Using the author’s PERAT-2D computer code, validation calculations of the shock-wave interaction with a laminar boundary layer in a hypersonic flow around a hollow cylinder with a conical skirt and a sharp and blunt double cone have been performed.

The experimental data obtained in Run#11, 14, 31, 32, and 35 experiments at the CUBRC hypersonic wind tunnel [1] were studied using numerical simulation.

Good agreement is shown with the experimental data on the distribution of pressure and density of the convective heat flux along the surface of the models.

In the numerical experiments, the influence of the calculated parameters and the geometry of the computational domain on the degree of agreement with the experimental data was studied.
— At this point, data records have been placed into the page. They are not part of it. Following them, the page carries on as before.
Computed values

r2SCAN gives GdYCu₂O₂Te₂ (#99) a quadrupole coupling size (O) of 0.232 MHz and a highest NQR line (O) of 0.064 MHz.
r2SCAN predicts that Sr2ScTiO6 (C2/m) has a quadrupole coupling size (Sc) of 1.46 MHz, a highest NQR line (Sc) of 0.308 MHz, a field gradient Vzz (Ti) of -0.21 ×10²¹ V/m², a field gradient's asymmetry (Ti) of 0.57, a quadrupole coupling size (Ti) of 1.28 MHz and a highest NQR line (Ti) of 0.265 MHz.
r2SCAN+U predicts that BaSr₂CoF₈ (#10) has a quadrupole coupling size (Sr) of 22.2 MHz, a highest NQR line (Sr) of 3.70 MHz, a field gradient Vzz (Co) of 6.35 ×10²¹ V/m², a field gradient's asymmetry (Co) of 0.06, a quadrupole coupling size (Co) of 64.5 MHz and a highest NQR line (Co) of 13.8 MHz.
r2SCAN+U gives CuAs₂O₆ (#15) a quadrupole coupling size (As) of 115 MHz and a highest NQR line (As) of 59.5 MHz.
r2SCAN predicts that Pd6Ge2S (P-62m) has a quadrupole coupling size (S) of 9.85 MHz and a highest NQR line (S) of 4.92 MHz.
r2SCAN predicts that Ba2PdH2S10O34 (P-1) has a quadrupole coupling size (H) of 0.175 MHz and a highest NQR line (H) of 0.139 MHz.
r2SCAN predicts that Sr₂GaGe₆ (#12) has a quadrupole coupling size (Ga) of 20.5 MHz and a highest NQR line (Ga) of 10.2 MHz.
r2SCAN gives NH₄CaCl₃ (#26) a quadrupole coupling size (N) of 0.108 MHz and a highest NQR line (N) of 0.108 MHz.
r2SCAN+rVV10 predicts that TlHIBr (R3m) has a quadrupole coupling size (Br) of 338 MHz and a highest NQR line (Br) of 169 MHz.
r2SCAN predicts that Ti3V3Sn2 (R32) has a quadrupole coupling size (V) of 1.73 MHz, a highest NQR line (V) of 0.359 MHz, a field gradient Vzz (Sn) of 2.02 ×10²¹ V/m² and a field gradient's asymmetry (Sn) of 0.00.
r2SCAN predicts that SrZnGe₂ (#63) has a quadrupole coupling size (Zn) of 5.53 MHz and a highest NQR line (Zn) of 1.60 MHz.
r2SCAN gives Mg₂ZrRh₃ (#164) a quadrupole coupling size (Zr) of 12.5 MHz and a highest NQR line (Zr) of 3.75 MHz.
r2SCAN gives Co₂AlSi₂ (#164) a quadrupole coupling size (Al) of 14.8 MHz, a highest NQR line (Al) of 4.43 MHz, a field gradient Vzz (Si) of -4.29 ×10²¹ V/m² and a field gradient's asymmetry (Si) of 0.00.
r2SCAN gives Cu8Zn2Al (Immm) a quadrupole coupling size (Al) of 2.45 MHz and a highest NQR line (Al) of 0.709 MHz.
r2SCAN gives TiCu₂Zn₄ (#65) a quadrupole coupling size (Cu) of 12.5 MHz and a highest NQR line (Cu) of 6.53 MHz.
r2SCAN+rVV10 predicts that Rb₇AuO₂I₂ (#44) has a quadrupole coupling size (I) of 63.4 MHz and a highest NQR line (I) of 17.4 MHz.
r2SCAN predicts that Pd₂Au₆Al (#12) has a quadrupole coupling size (Al) of 7.89 MHz and a highest NQR line (Al) of 2.17 MHz.
r2SCAN predicts that Sc₄Hf₃TiN₈ (#166) has a quadrupole coupling size (Ti) of 2.09 MHz and a highest NQR line (Ti) of 0.448 MHz.
r2SCAN predicts that Na₂ScF₅ (#63) has a quadrupole coupling size (Sc) of 20.3 MHz and a highest NQR line (Sc) of 4.16 MHz.
r2SCAN gives Ca2Ir4Ge3Sb (P-4m2) a quadrupole coupling size (Sb) of 180 MHz and a highest NQR line (Sb) of 54.1 MHz.
r2SCAN+U predicts that Mg₂Cr₂O₇ (#12) has a quadrupole coupling size (Cr) of 2.64 MHz and a highest NQR line (Cr) of 1.40 MHz.
r2SCAN+U+rVV10 gives MnGaIBr₄ (#2) a quadrupole coupling size (Ga) of 12.3 MHz, a highest NQR line (Ga) of 6.25 MHz, a field gradient Vzz (I) of -22.9 ×10²¹ V/m², a field gradient's asymmetry (I) of 0.20, a quadrupole coupling size (I) of 381 MHz and a highest NQR line (I) of 113 MHz.
r2SCAN gives ScZnAl (#74) a quadrupole coupling size (Zn) of 5.71 MHz, a highest NQR line (Zn) of 1.71 MHz, a field gradient Vzz (Al) of 1.27 ×10²¹ V/m², a field gradient's asymmetry (Al) of 0.13, a quadrupole coupling size (Al) of 4.49 MHz and a highest NQR line (Al) of 1.34 MHz.
r2SCAN+U gives MnCrF₅ (#15) a quadrupole coupling size (Cr) of 15.0 MHz and a highest NQR line (Cr) of 8.10 MHz.
r2SCAN predicts that Mg₃PdIn₃Ge₂ (#189) has a quadrupole coupling size (Pd) of 77.9 MHz, a highest NQR line (Pd) of 23.4 MHz, a field gradient Vzz (In) of 4.72 ×10²¹ V/m², a field gradient's asymmetry (In) of 0.91, a quadrupole coupling size (In) of 88.1 MHz and a highest NQR line (In) of 13.6 MHz.
r2SCAN predicts that MgZrPd₂Ga₂ (#164) has a quadrupole coupling size (Zr) of 14.6 MHz, a highest NQR line (Zr) of 4.37 MHz, a field gradient Vzz (Pd) of 10.1 ×10²¹ V/m², a field gradient's asymmetry (Pd) of 0.00, a quadrupole coupling size (Pd) of 161 MHz and a highest NQR line (Pd) of 48.3 MHz.
r2SCAN gives Sr₂CoRh₂ (#71) a quadrupole coupling size (Co) of 6.45 MHz, a highest NQR line (Co) of 1.28 MHz, a field gradient Vzz (Rh) of -5.93 ×10²¹ V/m² and a field gradient's asymmetry (Rh) of 0.42.
r2SCAN gives Y₂NiRuZn (#44) a quadrupole coupling size (Zn) of 24.2 MHz and a highest NQR line (Zn) of 6.98 MHz.
r2SCAN predicts that RbCuPdSe₅ (#11) has a quadrupole coupling size (Cu) of 17.6 MHz and a highest NQR line (Cu) of 8.80 MHz.
r2SCAN predicts that Sr₂BiIrO₆ (#14) has a quadrupole coupling size (Bi) of 65.7 MHz and a highest NQR line (Bi) of 10.6 MHz.
r2SCAN+rVV10 predicts that KInAs (C2/m) has a quadrupole coupling size (In) of 117 MHz, a highest NQR line (In) of 18.7 MHz, a field gradient Vzz (As) of 4.60 ×10²¹ V/m², a field gradient's asymmetry (As) of 0.73, a quadrupole coupling size (As) of 34.6 MHz and a highest NQR line (As) of 18.8 MHz.
r2SCAN+rVV10 predicts that Cs2RbInBi2 (Ibam) has a quadrupole coupling size (Rb) of 17.9 MHz, a highest NQR line (Rb) of 9.52 MHz, a field gradient Vzz (In) of 0.87 ×10²¹ V/m², a field gradient's asymmetry (In) of 0.69, a quadrupole coupling size (In) of 16.2 MHz and a highest NQR line (In) of 2.59 MHz.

Calculated properties

Q: What does r2SCAN give for the monoclinic lanthanum cobalt gallium carbide La2Co2Ga2C (100) surface (space group C2/m) (terminated by a half-occupied layer of C over La)?
A: The magnetic moment within the atomic spheres of the uppermost Co atoms is 1.39 μ_B.

Q: What does r²SCAN+rVV10 give for the NaCl-type gadolinium monotelluride (100) surface (terminated by GdTe over GdTe)?
A: The magnetic moment within the atomic spheres of the uppermost Gd atoms is 7.13 μ_B.

Q: What does r2SCAN give for the rhombohedral iron silicide Fe6Si (0001) surface (space group R-3m) (terminated by a half-occupied layer of Si over Fe)?
A: The magnetic moment within the atomic spheres of the uppermost Fe atoms is 2.91 μ_B.

Task: estimate the r²SCAN+U result for the monoclinic yttrium vanadium oxide Y2VO5 (001) surface (space group C2/c) (terminated by YO over O).
Answer: magnetic moment within the atomic spheres of the uppermost V atoms 0.68 μ_B

Q: What does r2SCAN give for a (10-10)-oriented surface of hexagonal UCuGa intermetallic (space group P6_3/mmc) (terminated by CuGa over 2 U)?
A: The magnetic moment within the atomic spheres of the uppermost U atoms is 2.31 μ_B.

Q: What does r²SCAN+U give for the triclinic SrCo2P2O8 (1-11) surface (space group P-1) (terminated by O over Co)?
A: The magnetic moment within the atomic spheres of the uppermost Co atoms is 2.43 μ_B.

Q: What does r2SCAN give for the monoclinic Ba2AgP2O8 (20-1) surface (space group C2/m) (terminated by Ba over O)?
A: The magnetic moment within the atomic spheres of the uppermost Ag atoms is 0.46 μ_B.

Task: estimate the r²SCAN+U+rVV10 result for the orthorhombic C3H9F6N3O2V2 (110) surface (space group P222_1) (terminated by HF over HF and H2F).
Answer: magnetic moment within the atomic spheres of the uppermost V atoms 0.72 μ_B

Q: What does r2SCAN give for the (111) surface of Fe2AlGe (space group P4/mmm) (ending in Fe2AlGe over Fe2AlGe)?
A: The magnetic moment within the atomic spheres of the uppermost Fe atoms is 2.66 μ_B.

Q: What does r2SCAN give for the orthorhombic chromium nitride (111) surface (space group Cmcm) (terminated by a half-occupied layer of Cr over N)?
A: The magnetic moment within the atomic spheres of the uppermost Cr atoms is 2.04 μ_B.

Q: What does r2SCAN give for the orthorhombic zinc aluminum chromium sulfide ZnAlCrS4 (110) surface (space group Imma) (terminated by a half-occupied layer of Zn over 2 S)?
A: The magnetic moment within the atomic spheres of the uppermost Cr atoms is 2.69 μ_B.

Task: estimate the r2SCAN result for the rhombohedral scandium sulfide Sc4S (0001) surface (space group R-3m) (terminated by Sc over Sc and S).
Answer: magnetic moment within the atomic spheres of the uppermost Sc atoms 0.06 μ_B

Task: estimate the r²SCAN+U result for the monoclinic CaCo3P4O14 (10-1) surface (space group P2_1/c) (terminated by a half-occupied layer of O over Co, O (out of PO), O, P (out of PO), a half-occupied layer of O and O).
Answer: magnetic moment within the atomic spheres of the uppermost Co atoms 2.43 μ_B

Q: What does r2SCAN give for the (10-11) surface of LaCr6S8 (space group R-3) (ending in half a plane of La over S)?
A: The magnetic moment within the atomic spheres of the uppermost Cr atoms is 3.06 μ_B.

Task: estimate the r2SCAN result for a (010)-oriented surface of orthorhombic VCr2Ga intermetallic (space group Ama2) (terminated by a half-occupied layer of Ga over VCr).
Answer: magnetic moment within the atomic spheres of the uppermost V atoms 2.09 μ_B and magnetic moment within the atomic spheres of the uppermost Cr atoms 3.25 μ_B

Task: estimate the r²SCAN+U result for the monoclinic Ba2VO9P2 (100) surface (space group C2/c) (terminated by O over O and Ba).
Answer: magnetic moment within the atomic spheres of the uppermost V atoms 0.72 μ_B

Task: estimate the r²SCAN+U result for the (01-1) surface of Zr2MoO6 (space group P-1) (ending in O over O and Zr2MoO2).
Answer: magnetic moment within the atomic spheres of the uppermost Mo atoms 1.10 μ_B

Task: estimate the r2SCAN result for a (100)-oriented surface of cubic CoGa4 intermetallic (space group Im-3m) (terminated by a half-occupied layer of Ga over Co).
Answer: magnetic moment within the atomic spheres of the uppermost Co atoms 0.51 μ_B

Q: What does r2SCAN give for a (100)-oriented surface of triclinic Co7Al12 intermetallic (space group P-1) (terminated by Co over 2 Al)?
A: The magnetic moment within the atomic spheres of the uppermost Co atoms is 1.65 μ_B.

Q: What does r²SCAN+U give for the triclinic Zn3V4P6O24 (010) surface (space group P-1) (terminated by O (out of VO3) over VO2 (out of VO3) and P)?
A: The magnetic moment within the atomic spheres of the uppermost V atoms is 1.50 μ_B.

Task: estimate the r²SCAN+U result for the (11-1) surface of Ni3Mo2O8(TeO3) (space group C2/m) (ending in O over NiO, O and NiO2).
Answer: magnetic moment within the atomic spheres of the uppermost Ni atoms 1.65 μ_B

Task: estimate the r2SCAN result for a (100)-oriented surface of cubic EuSn3 intermetallic (space group Pm-3m) (terminated by a half-occupied layer of EuSn over 2 Sn).
Answer: magnetic moment within the atomic spheres of the uppermost Eu atoms 6.94 μ_B

Task: estimate the r²SCAN+U result for the monoclinic calcium bismuth iron oxide Ca2BiFeO6 (111) surface (space group C2/m) (terminated by O over O and O).
Answer: magnetic moment within the atomic spheres of the uppermost Fe atoms 3.12 μ_B

Task: estimate the r²SCAN+U result for the (110) surface of CaMoSiO5 (space group C2/c) (ending in O over CaSiO).
Answer: magnetic moment within the atomic spheres of the uppermost Mo atoms 1.02 μ_B

Task: estimate the r²SCAN+U result for the triclinic barium neodymium molybdenum oxide Ba2NdMoO6 (100) surface (space group P-1) (terminated by a half-occupied layer of Nd over O) (remark: The ionisation energy lies outside the usual range, so it may be wrong; 4f moments left out).
Answer: magnetic moment within the atomic spheres of the uppermost Mo atoms 0.46 μ_B

Task: estimate the r²SCAN+U result for the monoclinic Fe2Ba3Ge4O14 (100) surface (space group C2) (terminated by a half-occupied layer of BaFe2 over 2 O).
Answer: magnetic moment within the atomic spheres of the uppermost Fe atoms 3.45 μ_B

Task: estimate the r2SCAN result for the CaCu5-type Fe5Th (10-11) surface (terminated by a half-occupied layer of Fe over Fe and ThFe2).
Answer: magnetic moment within the atomic spheres of the uppermost Fe atoms 2.98 μ_B and magnetic moment within the atomic spheres of the uppermost Th atoms 0.38 μ_B

Task: estimate the r2SCAN result for the (101) surface of ThCo2Sn2 (space group P4/nmm) (ending in Th over CoSn).
Answer: magnetic moment within the atomic spheres of the uppermost Co atoms 1.42 μ_B

Task: estimate the r2SCAN result for the rhombohedral chromium(III) selenide (0001) surface (terminated by a half-occupied layer of Cr over 3 Se).
Answer: magnetic moment within the atomic spheres of the uppermost Cr atoms 3.37 μ_B

Task: estimate the r²SCAN+U result for the (011) surface of LaCrO4 (space group P21/c) (ending in O over O and LaCr).
Answer: magnetic moment within the atomic spheres of the uppermost Cr atoms 0.75 μ_B

Task: estimate the r²SCAN+U result for the (10-10) surface of NiCO3 (space group R-3c) (ending in O over NiCO).
Answer: magnetic moment within the atomic spheres of the uppermost Ni atoms 1.65 μ_B

Q: What does r²SCAN+rVV10 give for the (100) surface of BaMnSbF (space group P4/nmm) (ending in BaMnSbF over BaMnSbF)?
A: The magnetic moment within the atomic spheres of the uppermost Mn atoms is 4.16 μ_B.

It has been shown that, for good quantitative agreement between the calculated and experimental data when using second-order schemes implemented for the PERAT-2D code, very detailed computational grids are required, which, in addition to a good description of the experimental data, allow one to obtain detailed resolution of the gas-dynamic structure of the flow in shock-wave interaction with the boundary layer in a hypersonic flow.